Gold rush-era rules to stop mining pollution are still in use – but they’re failing – by Susan Lawrence and Peter Davies (The Conversation – August 14, 2019)

https://theconversation.com/

Bento Rodrigues, Brazil, 6 November 2015

Wet, orange mud covers everything: streets, houses, cars, animals, trees, fields. The violent force of a torrent of mud has overturned cars and left them hovering on top of buildings. It has torn the roofs off houses and pushed over their walls.

The view of the town from helicopters flying above reveals a desolate landscape: sludge-caked animals struggle to free themselves, and rescue teams search desperately for survivors.
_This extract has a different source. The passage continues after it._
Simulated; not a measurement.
{"formula": "MnGeAs2", "space_group": "I-42d", "property": "relaxed structure and ground state", "method": {"name": "PBEsol", "program": "VASP 6.6.1", "in_general": "The crystal is relaxed with density functional theory in VASP, a plane-wave PAW code, using PBEsol, a GGA functional, with spin. DFT starts from a learned potential's guess (PET-MAD or PET-OMat) where that lies near the starting structure, and from the starting structure too where the guess goes far. A few collinear magnetic orders are tried wherever a moment survives, and the relaxation keeps the starting symmetry unless such an order lowers it. All this is at 0 K, for perfectly ordered crystals, without zero-point energy, spin–orbit coupling, a Hubbard U or long-range dispersion forces. VASP gives the energies, forces and stresses, and our own optimiser moves the atoms and the cell, with the stress corrected for the finite cutoff."}, "structure": {"cell": {"a": 5.734, "c": 10.916}, "sites": [["Mn", "4a", 0, 0, 0], ["Ge", "4b", 0, 0, 0.5], ["As", "8d", 0.2499, 0.25, 0.125]], "relaxed_in": "PBEsol", "starting_structure": "a calculated one from the Alexandria database", "before_relaxation": {"space_group": "I-42d", "cell": {"a": 5.791, "c": 11.388}, "sites": [["Mn", "4a", 0, 0, 0], ["Ge", "4b", 0, 0, 0.5], ["As", "8d", 0.2445, 0.25, 0.125]]}}, "values": {"volume_Å3_per_atom": 22.43, "density_g_per_cm3": 5.13, "formation_energy_eV_per_atom": 0.116, "band_gap_eV": 0.41, "least_direct_gap_eV": 0.65, "magnetic_order": "antiferromagnetic", "net_spin_moment_μB_per_formula_unit": 0.0, "largest_atomic_spin_moment_μB": 3.55}, "notes_on_the_results": {"notes": ["Relaxed MnGeAs₂: space group I-42d, 8 atoms in the primitive cell, 22.43 Å³ per atom, 5.13 g/cm³", "Neighbours: Mn has 4 As at 2.44 Å [MnAs₄ tetrahedron]. Ge has 4 As at 2.44 Å [GeAs₄ tetrahedron]. As has 2 Mn at 2.44 Å and 2 Ge at 2.44 Å. The shortest Mn–Mn distance is 3.96 Å, Mn–Ge 3.96 Å and Ge–Ge 3.96 Å.", "Formation energy: 0.116 eV per atom, from α-Mn (space group I-43m, taken as ferrimagnetic, unlike the real metal), Ge (space group Fd-3m) and grey As (space group R-3m).", "Magnetism: antiferromagnetic, with no net moment. Spins are opposed in all of the Mn–Mn pairs at 3.96 Å and in none at 5.73 Å. The spins form alternating (001) layers, 2.7 Å apart. The moments within atomic spheres, whose radii are about 0.4 of each atom's shortest bond and so grow with it, are Mn ±3.55 μB.", "This is the lowest state found from seven collinear starts. On the structure relaxed from parallel spins, rougher runs with fewer k-points give the states these energies in meV per Mn, by the share of Mn–Mn pairs that are opposed: this order (all at 3.98 Å, none at 5.68 Å and all at 6.93 Å), −115; 3/4 at 3.98 Å, half at 5.68 Å and 1/4 at 6.93 Å, −94; 3/4 at 3.98 Å, half at 5.68 Å and half at 6.93 Å, −82; half at 3.98 Å, none at 5.68 Å and half at 6.93 Å, −37; parallel, 0. With each relaxed and with the full k-points, this state lies 169 meV per Mn below parallel spins. The list leaves out further states, from −35 up. In the list, the states at −94, −82, −37 and 0 are metals.", "Band gap (PBEsol): 0.41 eV, indirect, from the zone-boundary point k = (0.5, 0.5, 0.5) to the zone-boundary point k = (0, 0, 1). The least direct gap is 0.65 eV, at a point near k = (0, 0, 0.44). Here k is in the reciprocal axes of the conventional cell."]}, "run_times": {"this_calculation": ["The learned potential PET-OMat, first guess at the structure, which DFT may not use (8 atoms): 14 s on 4 vCPUs (AMD EPYC).", "VASP, PBEsol single point, 6 runs (8 atoms, spin-polarised): from 46 s (32 k-points, light settings) to 1.8 min (245 k-points) on 16 vCPUs, summing to 6.7 min.", "VASP, PBEsol single point, 5 runs (spin-polarised, light settings): from 3.0 min (16 atoms, 64 k-points) to 14 min (32 atoms, 32 k-points) on 32 vCPUs (AMD EPYC), summing to 28 min.", "The learned potential PET-OMat, finite-difference Hessian to precondition DFT's relaxation, 2 runs (8 atoms): 7 to 9 s each on 4 vCPUs (Intel Xeon).", "VASP, PBEsol relaxation, 2 runs (8 atoms, spin-polarised): 3.8 min (75 k-points, 5 steps) and 6.3 min (5×5×5 k-mesh, 6 steps) on 16 vCPUs (Intel Xeon).", "VASP, PBEsol single point with band energies (8 atoms, 147 k-points, bands at 129 k-points, spin-polarised): 4.8 min on 16 vCPUs (Intel Xeon).", "Together these used 21 vCPU-hours."]}}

Mud dyes the river orange for hundreds of kilometres downstream, and two weeks later it will flow out into the Atlantic in an expanding orange stain.

This devastation is the result of the catastrophic failure of a tailings dam: a vast settling pond built to store the muddy waste from Samarco’s Germano iron ore mine.

Late one afternoon in November 2015 the dam wall gave way. The collapse released a flood of polluted, sediment-laden water that raced down the valley below, destroying and burying everything in its path and leaving 21 people dead. The valley will never be the same.

Just three years later another tailings dam failed in the same part of Brazil, with more tragic human consequences.